Why I am Not a Revolutionary

Don't get me wrong. I am sick and tired of the "progressive" agenda. I am frustrated with the current crop of Congresscritters. I would like nothing more than to see the massive bureaucracy from Washington eradicated, and nearly every law passed since 1870 repealed. (That includes the 16th and 17th Amendments, and even portions of the 14th, by the way.)

However, I do not advocate revolution. First of all, the word brings to mind armed uprisings, bloodshed, treason (on both sides), and all manner of unpleasant things. Mostly, though, I believe that the revolution has been taking place for close to 150 years, and the evils mentioned above are the result of that revolution.

What I want to do is put down the collectivist revolution.

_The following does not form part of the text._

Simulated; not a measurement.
{"reaction": "Ru(EtCp)Et(CO)2 → Ru(EtCp)(CO)2 + Et", "what": "Loss of Et from dicarbonyl(ethyl)(ethylcyclopentadienyl)ruthenium as a radical, in the gas", "ligands": {"EtCp": "ethylcyclopentadienyl", "Et": "ethyl", "CO": "carbonyl"}, "about": "Each species is calculated as one uncharged molecule in vacuum, in its lowest form found, whatever its form in a real solid, liquid or vapour. Molecules are chosen to fill series, and some have never been made.", "method": {"program": "Our DFT code, in Gaussian basis sets, with all electrons and scalar relativity (X2C).", "structures": "Shapes, conformers and spins were searched with the learned potential OrbMol-v2. The lowest few of each spin were then relaxed in PBE0-D3(BJ), which also gave the harmonic vibrations. That used x2c-TZVPPall on C and H, and the energies' basis on other atoms.", "energies": "Single points on those structures, each with a search for lower electronic states, in x2c-TZVPPall (quadruple zeta from K on) with added diffuse functions, and with no counterpoise correction. Open shells are unrestricted, and so is a singlet where that lowers it. Each species has the spin that is lowest in ωB97M-V, which is the main method. ωB97M(2) is a double hybrid. Its second-order term can fail badly for a partly filled d shell, above all in the first row.", "CCSD(T)": "On restricted Hartree–Fock orbitals, in x2c-TZVPPall, plus MP2's change on going to x2c-QZVPPall with added diffuse functions. Hf to Hg instead have cc-pwCVTZ-PP and cc-pwCVQZ-PP, with core potentials. The valence is correlated, with any shells just under it, and the rest is frozen. It isn't extrapolated to a complete basis.", "ωB97M-V in PySCF": "A repeat in a second code, PySCF, on the same structures, in def2-TZVPPD, which has core potentials beyond Kr and otherwise no relativity.", "thermal_terms": "An ideal gas at 1 bar, of rigid rotors with PBE0-D3(BJ)'s unscaled harmonic vibrations. The entropy of modes under about 100 cm⁻¹ is damped by Grimme's formula. Only one conformer counts, so entropies and free energies of floppy molecules are rough. All the methods share these terms, and the spin–orbit shift.", "charges_and_bond_orders": "Intrinsic charges and spin populations come from our DFT code's own form of intrinsic atomic orbitals, and bond orders are Wiberg–Mayer indices in similar orbitals.", "spin_orbit_coupling": "Its shift is that of self-consistent two-component PBE0, in a triple-zeta basis with spin–orbit core potentials on heavy atoms. A light degenerate radical has its first-order lowering instead, and a free F, Cl or Br atom has its hydride's shift plus that lowering (an atom's from our DFT code's built-in PBE atom)."}, "check_against_measurements": "This reaction counts as unchecked, as the check had too few cases like it. On 30 measured transition metals' bond enthalpies (nearly all to F, Cl or methyl, and none of them to Zr or Hf), ωB97M-V is off by a mean of 18 kJ/mol (4.8%), and passes the marks that were set beforehand.", "check_of_the_search": "Of 139 random reactions that were searched again, with 2.5 times the effort and other random starts, 0 of 263 species and 2 of 32 saddles came out over 4 kJ/mol lower. The largest fall in a barrier was 41 kJ/mol (13%). The reaction enthalpies moved by a mean of 0.1 kJ/mol (0.04%). That leaves out 1 whose repeat hadn't ended.", "products_less_reactants": {"enthalpy_at_298_K_kJ_per_mol": {"ωB97M-V": 217.7, "PBE0-D3(BJ)": 209.4, "r²SCAN-D4": 200.9, "ωB97M(2)": 235.7, "CCSD(T)": 231.4, "ωB97M-V in PySCF": 220.5}, "agreement": "The 6 values agree on its sign. They span 35 kJ/mol, or 16% of ωB97M-V's.", "its_parts_kJ_per_mol": {"ωB97M-V electronic energy": 232.5, "spin–orbit shift": -0.2, "PBE0-D3(BJ) zero-point energy": -18.6, "heating to 298 K": 4.1}, "PBE0-D3(BJ)_entropy_at_298_K_J_per_mol_K": 204, "ωB97M-V_Gibbs_energy_at_1_bar_kJ_per_mol": {"298 K": 157, "500 K": 115, "700 K": 73}, "D3(BJ)_dispersion's_part_of_PBE0's_value_kJ_per_mol": 20.0}, "the_broken_bond_in_PBE0-D3(BJ)": {"ligand": "Et", "distances_Å": {"Ru–C": 2.148}, "bond_order": 0.69, "relaxed_force_constant_N_per_m": 185, "ligand's_intrinsic_charge_e": -0.21, "ligand's_Bader_charge_e": -0.2, "electronic_energy_to_part_the_unrelaxed_fragments_kJ_per_mol": 265, "their_relaxation_afterwards_kJ_per_mol": {"the rest": -5, "the ligand": -35}}, "ceilings_on_the_rate": {"method": "A rough ceiling, as no path was searched: the equilibrium constant, times the rate at which the two products would rejoin if every collision of hard spheres 5 Å across did so, and at most kT/h. A barrier to rejoining, a change of spin or the need to line up makes the real rate lower, perhaps by powers of ten. It's the forward rate alone, in the high-pressure limit, so a small molecule at a reactor's pressure can be far slower, and a surface far faster. The rates aren't checked against measurements, and an error of 10 kJ/mol changes one 8-fold at 300 °C. The methods share their entropies, whose error can be tenfold too, and isn't in the spread.", "200 °C": {"log10_of_the_rate_per_s": {"ωB97M-V": -3.4, "PBE0-D3(BJ)": -2.5, "r²SCAN-D4": -1.6, "ωB97M(2)": -5.4, "CCSD(T)": -4.9}, "spread_across_methods_in_powers_of_ten": 3.8, "in_ωB97M-V": {"set_by": "the products' parting", "ΔH_kJ_per_mol": 217, "log10_of_the_prefactor_of_exp(−ΔH/RT)_per_s": 20.6}}, "300 °C": {"log10_of_the_rate_per_s": {"ωB97M-V": 0.7, "PBE0-D3(BJ)": 1.5, "r²SCAN-D4": 2.3, "ωB97M(2)": -0.9, "CCSD(T)": -0.5}, "spread_across_methods_in_powers_of_ten": 3.2, "in_ωB97M-V": {"set_by": "the products' parting", "ΔH_kJ_per_mol": 217, "log10_of_the_prefactor_of_exp(−ΔH/RT)_per_s": 20.5}}, "400 °C": {"log10_of_the_rate_per_s": {"ωB97M-V": 3.7, "PBE0-D3(BJ)": 4.3, "r²SCAN-D4": 5.0, "ωB97M(2)": 2.3, "CCSD(T)": 2.6}, "spread_across_methods_in_powers_of_ten": 2.7, "in_ωB97M-V": {"set_by": "the products' parting", "ΔH_kJ_per_mol": 216, "log10_of_the_prefactor_of_exp(−ΔH/RT)_per_s": 20.4}}}, "species": [{"species": "Ru(EtCp)Et(CO)2", "name": "dicarbonyl(ethyl)(ethylcyclopentadienyl)ruthenium", "formula": "C11H14O2Ru", "spin": "singlet", "spins_tried": ["singlet", "triplet", "quintet"], "starts_relaxed": {"by the learned potential": 50, "by DFT, until clearly higher": 9}, "in_PBE0-D3(BJ)": {"bonds_to_the_centre": [{"ligand": "EtCp", "count": 1, "binds": "by 5 of its 5 possible donor atoms", "distances_Å": {"Ru–C": [2.251, 2.261, 2.264, 2.275, 2.285]}, "sum_of_those_bonds'_orders": 1.09, "ligand's_intrinsic_charge_e": -0.28}, {"ligand": "Et", "count": 1, "distances_Å": {"Ru–C": 2.148}, "bond_order": 0.69, "relaxed_force_constant_N_per_m": 185, "ligand's_intrinsic_charge_e": -0.21}, {"ligand": "CO", "count": 2, "distances_Å": {"Ru–C": 1.852}, "bond_order": 1.09, "relaxed_force_constant_N_per_m": 350, "ligand's_intrinsic_charge_e": -0.07}], "angles_degrees": {"C–Ru–C": [86, 87, 90], "C–Ru–EtCp": [120, 129, 131]}, "centre's_charge_e": {"intrinsic": 0.64, "Bader": 0.77}, "dipole_moment_D": 3.51, "highest_filled_level_eV": -6.47, "orbital_gap_eV": 5.83, "zero_point_energy_kJ_per_mol": 589.0, "entropy_at_298_K_J_per_mol_K": 516, "strongest_harmonic_infrared_bands_[cm⁻¹,km/mol]": [[550, 49], [600, 51], [2058, 934], [2112, 791], [3018, 53]], "atoms_Å": "Ru 0.000 0.000 0.000; C 1.555 0.717 1.482; C 0.711 -0.193 2.163; C 1.106 -1.455 2.861; C 2.235 -2.221 2.194; C -0.605 0.378 2.160; C -0.556 1.614 1.483; C 0.786 1.830 1.050; H 2.607 0.575 1.293; H 0.225 -2.095 2.948; H 1.394 -1.198 3.887; H 1.956 -2.520 1.183; H 3.144 -1.620 2.126; H 2.478 -3.120 2.761; H -1.479 -0.068 2.609; H -1.389 2.278 1.314; H 1.155 2.694 0.521; C 2.294 0.793 -1.910; C 1.594 -0.439 -1.370; H 1.614 1.432 -2.477; H 2.726 1.406 -1.116; H 3.114 0.515 -2.583; H 2.299 -1.066 -0.818; H 1.227 -1.044 -2.201; C -0.945 0.583 -1.482; O -1.527 0.952 -2.396; C -0.587 -1.730 -0.300; O -0.943 -2.807 -0.458"}}, {"species": "Ru(EtCp)(CO)2", "name": "dicarbonyl(ethylcyclopentadienyl)ruthenium", "formula": "C9H9O2Ru", "spin": "doublet", "⟨S²⟩_in_ωB97M-V": 0.754, "spins_tried": ["doublet", "quartet"], "starts_relaxed": {"by the learned potential": 38, "by DFT, until clearly higher": 4}, "in_PBE0-D3(BJ)": {"bonds_to_the_centre": [{"ligand": "EtCp", "count": 1, "binds": "by 5 of its 5 possible donor atoms", "distances_Å": {"Ru–C": [2.244, 2.247, 2.248, 2.259, 2.279]}, "sum_of_those_bonds'_orders": 1.27, "ligand's_intrinsic_charge_e": -0.29}, {"ligand": "CO", "count": 2, "distances_Å": {"Ru–C": 1.869}, "bond_order": 1.11, "relaxed_force_constant_N_per_m": 323, "ligand's_intrinsic_charge_e": -0.11}], "angles_degrees": {"C–Ru–C": [91], "C–Ru–EtCp": [130]}, "centre's_charge_e": {"intrinsic": 0.52, "Bader": 0.66}, "centre's_intrinsic_spin_population": 0.69, "dipole_moment_D": 3.48, "highest_filled_level_eV": -5.57, "orbital_gap_eV": 2.94, "zero_point_energy_kJ_per_mol": 414.5, "entropy_at_298_K_J_per_mol_K": 465, "strongest_harmonic_infrared_bands_[cm⁻¹,km/mol]": [[533, 49], [563, 36], [2048, 1064], [2106, 906], [3133, 44]], "atoms_Å": "Ru 0.000 0.000 0.000; C 0.768 -1.497 -1.485; C -0.499 -1.052 -1.935; C -1.713 -1.883 -2.195; C -1.839 -3.111 -1.311; C -0.384 0.356 -2.185; C 0.952 0.754 -1.929; C 1.662 -0.378 -1.466; H 1.022 -2.508 -1.211; H -1.691 -2.190 -3.247; H -2.599 -1.251 -2.085; H -2.752 -3.661 -1.545; H -1.000 -3.793 -1.451; H -1.869 -2.828 -0.257; H -1.175 0.988 -2.558; H 1.345 1.754 -2.022; H 2.703 -0.405 -1.186; C 0.729 -0.617 1.607; O 1.180 -1.061 2.562; C -1.698 0.075 0.771; O -2.763 0.056 1.195"}}, {"species": "Et", "name": "ethyl radical", "formula": "C2H5", "smiles": "[CH2]C", "spin": "doublet", "⟨S²⟩_in_ωB97M-V": 0.753}], "run_times": ["search over shapes, conformers and spins, with the learned potential OrbMol-v2, 3 runs (7 to 28 atoms): 14 to 501 s each on 4 vCPUs (AMD EPYC, Intel Xeon).", "PBE0-D3(BJ) relaxations and vibrations, in our DFT code (28 atoms): 979 s on 16 vCPUs (AMD EPYC).", "single points in four functionals, with PBE0's charges and bond orders, in our DFT code (28 atoms): 206 s on 16 vCPUs (AMD EPYC).", "PBE0-D3(BJ) relaxations and vibrations, in our DFT code (21 atoms): 2,625 s on 8 vCPUs (Intel Xeon).", "single points in four functionals, with PBE0's charges and bond orders, in our DFT code (21 atoms): 284 s on 8 vCPUs (AMD EPYC).", "PBE0-D3(BJ) relaxations and vibrations, in our DFT code (7 atoms): 20 s on 4 vCPUs (AMD EPYC).", "single points in four functionals, with PBE0's charges and bond orders, in our DFT code (7 atoms): 19 s on 4 vCPUs (AMD EPYC).", "PBE0 single points without and with spin–orbit coupling, in our DFT code, 2 runs (21 to 28 atoms): 41 to 225 s each on 8 vCPUs (AMD EPYC, Intel Xeon).", "CCSD(T) in a triple-zeta basis, and MP2 in a quadruple-zeta one, in our DFT code, 2 runs (21 to 28 atoms): 83 to 159 s each on one H200.", "PBE0 single points without and with spin–orbit coupling, in our DFT code (7 atoms): 6 s on 4 vCPUs (AMD EPYC).", "CCSD(T) in a triple-zeta basis, and MP2 in a quadruple-zeta one, in our DFT code (7 atoms): 9 s on 4 vCPUs (AMD EPYC).", "PBE0-D3(BJ) single points of the two unrelaxed fragments, in our DFT code (21 atoms): 17 s on 8 vCPUs (AMD EPYC)."]}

The best way is in front of the ballot box, not behind the ammo box. We have the truth and common sense on our side. We must convince our neighbors who don't normally pay attention that they need to start, and they need to seek common sense answers. As Glenn Beck (and Thomas Jefferson) puts it, question with boldness. Hold on to the truth. Speak without fear. Become a counter-revolutionary, by countering the half-truths and empty promises of the collectivist revolution with truth, common sense, and resolve.

11 August 2009

Why Be Hatin' the Birthers?

Let me be clear: I couldn't give a hoot in hell where Barack H. Obama Jr. was born.

That being said, I do have questions. Article II, Section 1, Paragraph 5 uses the phrase (as I'm sure has been pointed out ad nauseum) "natural born citizen". I have seen one definition of that term, credited to a contemporary of Jefferson et al., as a person whose "parents" were both citizens of the country in question.

The point here is that this definition requires
both parents to be citizens of the same nation. As I have stated in the past, young Barry is truly an African-American, where Jesse Jackson (for instance) is not. Both of Rev. Jackson's parents were American citizens. One of Mr. Obama's parents was an African, a citizen of Kenya; the other was an American. This, therefore, fails the above definition.

I'm not saying that this is the only definition of the term, although it's the only one I've seen. But I do believe that people whose job it is to uphold and enforce the law--and the last I knew, the Constitution is the Supreme Law of the Land--should be interested in making sure we all know the correct definition.

And I just haven't seen any of that.